Turd polishing I: Dollar Tree dragons

I picked up a pair of plastic dragons at a “Dollar Tree” store several years ago.  They were packaged in a small plastic tower about the size of a small thermos mug, and there were also knights in the same sort of towers, but I passed on the mas they were six inches or so tall and didn’t seem useful in the scales I model.  The dragons and knights came disassembled; in the case of the dragons each leg, the tail, wings, and head were all separate pieces that fit together with pegs and holes.  The joints were pretty loose and I filled them in with liquid nails, but couldn’t get them to look very good.  I later tried spackling the joints with some epoxy putty (the blue and grey kind plumbers use; that did not work out too well either because it sets very fast.  I need to find some of the green stuff.

Anyway I primed them with Rustolem plastic primer and went to work with a few coats of watered down craft paints, and then did some detailing with full-strength paint.  Both dragons were done in about and hour and a half of painting, total.  They were black and green originally but I figured red and green would be more useful, since I already have dragons of similar size from Descent that I painted black and blue, and I have metal white dragon.  I based them on plain old matte board, some 60 x 80 mm rectangles I probably cut for chariots or elephants for wargaming.

They still look kind of unfinished, but they are good enough for now.  I’ll seal them and add more details, and maybe paint their bellies another color, later.  but for now with so much unpainted lead, I’m willing to let the plastics slide.

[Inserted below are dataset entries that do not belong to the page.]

BaMgAg<sub>2</sub>In (I-4m2), Sr<sub>Ba</sub>, 1 in 5; r2SCAN+SOC; density of states N(E) averaged over approximately E<sub>F</sub> ± 0.4 eV: 0.539 states/eV per atom
ScInSe2 (R3m), (11-20) surface, 3.8 Å film; hybrid DFT (HSE06); calculated E<sub>gap</sub>: 2.66 eV
LaCu<sub>10</sub>In (Pmmm), Pt<sub>Cu</sub> (site 3 of 5), 1 in 20; DFT (r2SCAN); substitutional energy: -1.04 eV
D022 NbPd<sub>3</sub> (I4/mmm), Sr<sub>Nb</sub>, 1 in 9; mBEEF; density of states N(E) averaged over approximately E<sub>F</sub> ± 0.4 eV: 0.452 states/eV per atom
Fe3Ga2 (R-3m), (10-11) surface, 13.5 Å film; DFT (PBEsol); surface energy γ: 1.99 J/m2
Zn<sub>3</sub>Mo<sub>2</sub>O<sub>9</sub> (P2<sub>1</sub>/m), Pb<sub>Mo</sub> (site 2 of 2), 1 in 4; DFT (PBEsol) (remark: doubtful: the moment doesn't fit the electron count, so bands are partly filled on this k-mesh); net magnetic moment of the simulation cell (spin only): 1.257 μ_B; largest on-site spin moment: 0.230 μ_B
SrCl<sub>4</sub> (P-1); MACE-MPA-0 (machine-learned potential) (remark: without LO-TO splitting); top zone-centre optical mode: 387 1/cm
(11-20)-oriented ordered Rb<sub>0.5</sub>K<sub>0.5</sub>AgTe surface (P-3m1), 9.5 Å film; DFT (r2SCAN); calculated E<sub>gap</sub>: 1.97 eV
Cu<sub>3</sub>AsS<sub>4</sub> (P-43m), Sn<sub>Cu</sub>, 1 in 12; v2-sregTM; density of states N(E) averaged over approximately E<sub>F</sub> ± 0.4 eV: 0.406 states/eV per atom
Ta<sub>3</sub>B<sub>2</sub> (P4/mbm), Ir<sub>Ta</sub> (6-fold site), 1 in 18; hybrid DFT (HSE06); substitutional energy: 1.86 eV
(110)-oriented NaCl-type PuBi surface, 11.1 Å film; PET-OMat-S (machine-learned potential) (remark: not the ground state); surface energy γ: 0.77 J/m2
CuSiF<sub>6</sub> (P-1); hybrid DFT (HSE06); largest on-site spin moment: 0.873 μ_B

The neck joint looks a little better from this side, but it’s still visible, between the seventh and eighth ventral scale:

I suppose painting up cheap plastic dragons like this qualifies as polishing turds, but I don’t care.  They have a fairly classic design, even if they are not very “animated,” and just the right size at mini scale to inspire fear but not hopelessness!

Published in: on April 7, 2012 at 8:00 am  Comments (2)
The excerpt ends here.